Transmission lines Was: UNIBUS extension card/cable sets
paulkoning at comcast.net
Thu Jun 25 11:38:44 CDT 2015
> On Jun 25, 2015, at 12:02 PM, Noel Chiappa <jnc at mercury.lcs.mit.edu> wrote:
>> From: John Wilson
>> I chose the digital version of EE as my major precisely because I knew
>> I'd flunk Fields and Waves. Transmission lines are black magic as far
>> as I'm concerned!
> I too have a hard time with analog in general, but transmission lines I seem
> to be OK with.
> The way I think about them is to model them as pipes, and the signal as a
> sound (single pulse) sent down the pipe. Proper termination is like a piece
> of cotton at the end of the pipe, it sucks up the sound and you don't get a
> reflection. If you just cap off the end of the pipe (i.e. no termination),
> the sound bounces, and you get an echo.
> So if you have a small un-terminated branch, part of the pulse bounces off
> the end, and comes back out, and then propogates both ways, so the original
> pulse gets a messy trailer tacked on the back of it. Etc, etc.
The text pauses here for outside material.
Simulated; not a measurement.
{"formula": "NiSO4·H2O", "space_group": "C2/c", "property": "the elastic constants, and the bulk, shear and Young's moduli", "method": {"name": "small strains, starting from the crystal as relaxed in vdW-DF-cx", "program": "VASP 6.6.1", "run_in": "vdW-DF-cx", "as_run": ["VASP strained the relaxed crystal, in vdW-DF-cx."], "by_quantity": ["bulk modulus: vdW-DF-cx, Hill's mean"], "in_general": "The cell is strained slightly along each independent direction, its atoms are relaxed, and the elastic constants are read from the stresses, in the ground state's own method and magnetic order. The moduli are Hill's means for a dense polycrystal at 0 K. They say how a perfect crystal gives at first, and nothing of when it yields or breaks. Our DFT code, VASP or ABINIT gives the forces and stresses, and our own scripts fit the constants to them. Outside our DFT code they also relax the atoms, and they correct VASP's stress for its cutoff."}, "notes": ["VASP strained the relaxed crystal, in vdW-DF-cx."], "structure": {"cell": {"a": 6.719, "b": 7.684, "c": 7.372, "beta": 117.07}, "sites": [["Ni", "4c", 0.25, 0.25, 0], ["H", "8f", 0.0903, 0.047, 0.7035], ["S", "4e", 0, 0.4118, 0.25], ["O", "4e", 0, 0.8762, 0.25], ["O", "8f", 0.0103, 0.3027, 0.0889], ["O", "8f", 0.2051, 0.4742, 0.8397]], "relaxed_in": "vdW-DF-cx", "starting_structure": "a measured one from the Crystallography Open Database"}, "values": {"bulk_modulus_in_GPa": 70, "shear_modulus_in_GPa": 34, "Young's_modulus_in_GPa": 87}, "notes_on_the_results": {"notes": ["Elastic constants in GPa (atoms relaxed under strains of about 1%, x along a and y in the plane of a and b): C₁₁ = 175, C₁₂ = 71.1, C₁₃ = 42.1, C₂₂ = 100, C₂₃ = 36.0, C₃₃ = 100, C₄₄ = 37.8, C₅₅ = 43.3, C₆₆ = 23.3, C₁₅ = −28.1, C₂₅ = −8.9, C₃₅ = −8.5, C₄₆ = 4.7.", "A polycrystal, by Hill's mean: bulk modulus 69.5 GPa, shear modulus 33.8 GPa, Young's modulus 87.2 GPa, Poisson's ratio 0.29."]}, "run_times": {"this_calculation": ["The learned potential PET-OMat, finite-difference Hessian to precondition DFT's relaxation, 9 runs (18 atoms): 11 to 14 s each on 4 vCPUs, summing to 1.9 min.", "VASP, vdW-DF-cx relaxation in a fixed cell for the elastic constants, 9 runs (18 atoms, 128 k-points, spin-polarised): from 5.1 min (2 steps) to 16 min (4 steps) on 32 vCPUs, summing to 88 min.", "Together these used 47 vCPU-hours."]}}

> I dunno how accurate this model of mine is, but it seems to work OK! :-)
Nice analogy. Those “bounces” occur at any irregularity, and in fact you can locate impedance fluctuations by the echoes they produce; this is called TDR (time domain reflectometry).
I still have a photo copied out of the 1980s magazine RSTS Professional, which claimed to show how to convert thick to thin Ethernet. The simple answer is “with a coax connector adapter” since both are 50 ohm coax. The article instead used a thinwire T connector, with the terminator still on it. As Tony points out, terminators go at the end, not the middle (that’s what the word means). So that configuration would be somewhere between marginal and broken.